» Task statement: Your output should be the lines of the entries below, exactly, from the first one through the line that holds "Li 7.703 16.302 -4.662".

*** Supplied data ***

Relaxed structures from a DFT study of interstitial As in LiNbO3 (R3c)

They can include metastable forms and reference structures, such as a clean host or a free molecule. Learned potentials proposed many of the starting structures, and made any amorphous part.

A periodic cell (AsLi38Nb38O114, charge +5), relaxed in r2SCAN:
191
Lattice="7.7065 10.3818 4.6279 12.8441 -1.4831 -4.6279 -5.1376 11.8649 -4.6279" pbc="T T T"
Li 7.715 10.368 -9.21
O 8.378 8.958 -7.678
O 6.148 10.513 -7.673
O 8.62 11.712 -7.665
Li 10.239 8.851 -6.989
Li 5.152 8.889 -6.932
Li 7.67 13.348 -6.907
Nb 10.327 14.68 -6.305
Nb 10.296 5.908 -6.21
Nb 2.566 10.396 -6.155
Nb 7.674 10.373 -6.248
O 9.658 16.513 -5.546
O 9.284 4.548 -5.35
O 4.471 7.463 -5.367
O 9.599 7.451 -5.351
O 6.729 9.014 -5.356
O 11.862 9.023 -5.371
O -0.902 10.198 -5.358
O 9.397 10.188 -5.355
O 12.138 11.935 -5.372
O 6.83 14.626 -5.366
O 11.949 14.674 -5.351
O 12.168 2.999 -5.33
O 6.825 5.725 -5.349
O 11.977 5.754 -5.316
O 1.581 9.01 -5.343
O 4.262 10.199 -5.349
O 1.881 11.936 -5.327
O 7.055 11.924 -5.35
O 4.153 13.475 -5.33
O 9.311 13.497 -5.322
Li 12.82 7.423 -4.738
Li 0.003 11.868 -4.668
Li 7.703 16.302 -4.662
Li 12.855 16.324 -4.661
Li 10.235 2.942 -4.626
Li 2.576 7.403 -4.639
Li 7.703 7.385 -4.637
Li 5.142 11.851 -4.621
Li 10.266 11.866 -4.574
Nb 12.826 4.343 -3.995
Nb 10.246 8.949 -3.997
Nb -2.626 13.342 -4.011
Nb 10.275 0.021 -3.922
Nb 7.715 4.44 -3.903
Nb -0.013 8.874 -3.916
Nb 5.145 8.885 -3.916
Nb 7.683 13.349 -3.89
Nb 12.864 13.347 -3.914
Nb 2.568 13.365 -3.9
Nb 15.42 17.757 -3.883
Nb 10.28 17.795 -3.819
O 10.958 1.546 -3.053
O 13.858 3.084 -3.051
O 3.254 5.994 -3.069
O 0.987 7.517 -3.064
O 11.32 7.484 -3.112
O 3.459 8.71 -3.074
O 0.654 10.44 -3.058
O -1.602 12.002 -3.062
O 13.852 11.967 -3.055
O 8.392 14.911 -3.069
O -1.863 14.96 -3.09
O 11.257 16.409 -3.065
O 8.581 17.636 -3.072
O 13.708 17.603 -3.066
O 8.625 -0.18 -3.003
O 5.834 1.538 -3.026
O 3.581 3.099 -3.047
O 8.734 3.084 -3.041
O 6.04 4.274 -3.024
O 11.23 4.296 -3.013
O 13.814 5.928 -3.002
O 8.392 5.98 -3.029
O 6.154 7.53 -3.045
O -1.69 8.686 -3.042
O 8.624 8.71 -3.036
O 13.786 8.692 -3.042
O 16.056 10.266 -3
O 5.814 10.437 -3.045
O 10.969 10.4 -3.034
O 3.551 11.991 -3.028
O 8.714 11.989 -3.041
O 11.179 13.139 -3.033
O 16.303 13.097 -3.046
O 0.881 13.181 -3.047
O 6.023 13.168 -3.016
O 3.234 14.918 -3.03
O 13.536 14.873 -3.035
O 6.123 16.432 -3.042
O 16.399 16.414 -3.013
O 0.937 16.482 -3.009
O 3.453 17.612 -3.049
O 10.972 19.343 -3.034
Li 2.543 10.351 -2.54
Li 0.027 5.919 -2.365
Li 5.137 5.948 -2.373
Li 7.719 1.495 -2.294
Li 10.244 5.889 -2.319
Li 7.696 10.402 -2.344
Li 12.853 10.398 -2.33
Li 0.05 14.837 -2.321
Li 5.121 14.833 -2.302
Li 10.27 14.813 -2.304
Li 15.431 14.807 -2.294
Li 7.699 19.296 -2.309
As 15.423 5.943 -2.142
Nb -0.02 2.91 -1.653
Nb 2.581 7.376 -1.651
Nb 12.669 7.444 -1.701
Li 15.373 8.903 -1.684
Nb -0.123 11.902 -1.704
Nb 5.144 2.996 -1.587
Nb 10.274 2.956 -1.587
Nb 7.75 7.44 -1.637
Nb 5.132 11.858 -1.608
Nb 10.302 11.875 -1.615
Nb 15.404 11.865 -1.611
Nb 2.574 16.33 -1.594
Nb 7.691 16.299 -1.601
Nb 12.867 16.3 -1.592
Nb 5.149 20.734 -1.61
O 16.852 6.05 -0.911
O 14.605 7.164 -0.92
O 1.584 6.034 -0.767
O 4.252 7.256 -0.766
O 1.842 8.947 -0.804
O 19.542 10.463 -0.755
O 17.092 11.649 -0.75
O 1.656 11.755 -0.774
O 1.891 0.075 -0.728
O 4.15 1.623 -0.735
O 1.666 2.789 -0.747
O 6.817 2.805 -0.718
O 4.429 4.529 -0.687
O 9.611 4.517 -0.733
O 11.874 6.04 -0.733
O 6.723 6.067 -0.698
O 9.405 7.238 -0.745
O 12.175 8.92 -0.709
O 17.172 8.916 -0.733
O 7.03 8.95 -0.736
O 4.156 10.446 -0.718
O 14.471 10.4 -0.742
O 9.278 10.496 -0.714
O 11.975 11.646 -0.736
O 6.801 11.682 -0.727
O 4.442 13.38 -0.716
O 9.6 13.384 -0.723
O 14.725 13.359 -0.699
O 6.697 14.943 -0.728
O 11.844 14.947 -0.745
O 1.552 14.972 -0.735
O 4.231 16.137 -0.696
O 9.372 16.122 -0.745
O 1.893 17.89 -0.741
O 7.02 17.854 -0.745
O 4.122 19.42 -0.718
O 1.633 20.605 -0.686
Li 2.544 4.436 -0.101
Li 5.166 8.882 -0.096
Li 7.744 4.434 0.004
Li 10.284 8.893 0.047
Li 2.564 13.427 -0.015
Li 7.7 13.351 -0.018
Li 12.828 13.355 0.018
Li 5.145 17.803 0.014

*** End of Supplied data ***

» Answer to this problem:
Relaxed structures from a DFT study of interstitial As in LiNbO3 (R3c)

They can include metastable forms and reference structures, such as a clean host or a free molecule. Learned potentials proposed many of the starting structures, and made any amorphous part.

A periodic cell (AsLi38Nb38O114, charge +5), relaxed in r2SCAN:
191
Lattice="7.7065 10.3818 4.6279 12.8441 -1.4831 -4.6279 -5.1376 11.8649 -4.6279" pbc="T T T"
Li 7.715 10.368 -9.21
O 8.378 8.958 -7.678
O 6.148 10.513 -7.673
O 8.62 11.712 -7.665
Li 10.239 8.851 -6.989
Li 5.152 8.889 -6.932
Li 7.67 13.348 -6.907
Nb 10.327 14.68 -6.305
Nb 10.296 5.908 -6.21
Nb 2.566 10.396 -6.155
Nb 7.674 10.373 -6.248
O 9.658 16.513 -5.546
O 9.284 4.548 -5.35
O 4.471 7.463 -5.367
O 9.599 7.451 -5.351
O 6.729 9.014 -5.356
O 11.862 9.023 -5.371
O -0.902 10.198 -5.358
O 9.397 10.188 -5.355
O 12.138 11.935 -5.372
O 6.83 14.626 -5.366
O 11.949 14.674 -5.351
O 12.168 2.999 -5.33
O 6.825 5.725 -5.349
O 11.977 5.754 -5.316
O 1.581 9.01 -5.343
O 4.262 10.199 -5.349
O 1.881 11.936 -5.327
O 7.055 11.924 -5.35
O 4.153 13.475 -5.33
O 9.311 13.497 -5.322
Li 12.82 7.423 -4.738
Li 0.003 11.868 -4.668
Li 7.703 16.302 -4.662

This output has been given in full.